Lecture 4-1
Social Media Data
for CUS

Esteban Moro

Network Science Institute | Northeastern University

NETS 7983 Computational Urban Science

2025-03-31

Welcome!

This week:

Introduction to Urban Data - Social Media Data as a tool for understanding urban systems

Aims

  • Understand the potential of social media data for urban science.
  • Learn about social media data and how to extract insights from them.
  • Understand the challenges of social media data for urban science.
  • Analyze social media data to understand social connectivity in cities.

Social Media Data

Why Social Media Data

Social media data is (was?) a powerful source of information for understanding urban challenges. The main reasons are:

  • Since their introduction in the early 2000s, social media platforms have become prevalent in our societies. Some platforms, like Facebook or Twitter, have billions of users.

Data from https://wearesocial.com/us/blog/2023/01/digital-2023/

Why Social Media Data

  • Users also expend a significant amount of time on these platforms

Why Social Media Data

  • Social Media Data contains many different types of information. A tweet,, for example,, can contain information about the user, the location, the time, the content, the sentiment of the text, the analysis of the pictures, etc.

Why Social Media Data

  • Social Media Data is also a source of real-time information, which makes it very useful for monitoring events in real-time, like natural disasters.

Temporal and spatial distributions of tweets after the Tohoku earthquake. From [1]

Why Social Media Data

  • Until recently, most social media platforms were open, meaning the data was available to researchers to analyze through their API. This has changed in recent years, with many platforms closing their data to researchers.

Hedonometer project, at the University of Vermont

Information in Social Media Data

Social media data is probably the semantically reachest data source available. It contains information about:

  • Geolocation of users, and thus, we can analyze the mobility of users (like LBS data).
  • Interaction and communication between users, and thus, we can analyze users’ social network.
  • The content of the messages allows us to analyze users’ opinions about a specific topic or event or their sentiments.
  • We can analyze the content of the images and videos shared by users.
  • The hashtags used by users, and thus, we can analyze users’ topics of interest.
  • The time of the messages, and thus, we can analyze the temporal patterns of users.

And many other meta-data about the user, their activities, their device, etc.

Uses of Social Media

Social media data is used by different groups of organizations:

  • Companies: to understand the opinion of their customers and products, to analyze the sentiment of their customers, etc. The own platforms use this data to improve their services and to target ads to users.
  • Governments: to monitor events, to analyze the sentiment of the population, to analyze the opinion of the population about their policies, etc.
  • Researchers: to understand urban challenges, to monitor events, to analyze the sentiment of the population, etc.

=== Required actions ===
**A.** Do these statements agree with the lecture on social media data? For each, answer yes or no and quote the words that decide it.
(i) Social media platforms were introduced in the 1980s.
(ii) Monitoring natural disasters is a case where this kind of data is very useful.
(iii) Many platforms have recently opened up their data to researchers.
**B.** Answer these short questions from the lecture on social media data.
(i) Which university is the Hedonometer project at?
(ii) What can be analyzed through the hashtags used by users?
(iii) After which earthquake are the temporal and spatial distributions of tweets shown?

=== Extracted information ===
Calculated properties

compound	space group	case	theory	remark	result
aqueous conversion of [Ti(C3H6NO2)(OH)3(H2O)] (distorted octahedral, singlet, ligand bound by 1 amine N and 1 carboxyl O) to [Ti(C3H6NO2)(OH)3] (trigonal bipyramidal, singlet, ligand bound by 1 amine N and 1 carboxyl O)	-	balanced by liquid water; ligand, in any protonation state: L-alaninate	PBE0-D3(BJ)/SMD//B3LYP-D4 with no outer waters	not checked against measurements	standard Gibbs energy change at 25 °C 1.4 kJ/mol
the gas-phase protolysis GaF3 + CH3OH → Ga(CH3O)F2 + HF	-	-	ωB97X-D3(BJ)	-	newly formed Ga–O bond distance in product 1 1.75 angstrom; MBO of the newly formed Ga–O bond in product 1 1.18; Hirshfeld charge of Ga in the first product 0.77 e; H–F internuclear separation for the new bond in the second-listed product 0.93 angstrom; BO_Mayer(H–F) of the new bond in product 2 0.97
amorphous In-Ga-Zn oxide (In:Ga:Zn = 1:1:4)	-	O atom (bonded to 2 In and 1 Zn; 2.86 Å from the defect) at an O vacancy (charge 0; the missing O was bonded to 1 In, 1 Ga and 2 Zn; nearest metals Ga at 1.6 Å, Zn at 1.7 Å, In at 2.4 Å, Zn at 2.6 Å and Zn at 3.3 Å)	HSE06 on r2SCAN geometries	such values missed their lab check; a learned potential made the glass	C_Q(¹⁷O) 5.51 MHz
hydroxylated α-Al2O3(0001), with 15.3 bridging OH per nm²	-	reaction O-H* + SiH3(NSi2H6) → O-SiH3* + disilazane (first ligand exchange), 1.37 nm² cell	r2SCAN+rVV10	-	ZPE shift of the forward reaction barrier, from the adsorbed state -0.11 eV; zero-point correction to ETS, with the separated reactants as the zero of energy -0.10 eV; zero-point vibrational energy (ZPVE) correction to the adsorption energy of the reactant before it reacts 0.01 eV; ZPE contribution to the overall reaction energy, with reactants and products both at infinite separation 0.01 eV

=== Replies ===
**A.**
(i) No: "Since their introduction in the early 2000s"
(ii) Yes: "very useful for monitoring events in real-time, like natural disasters"
(iii) No: "with many platforms closing their data to researchers"

**B.**
(i) The University of Vermont
(ii) Users' topics of interest
(iii) The Tohoku earthquake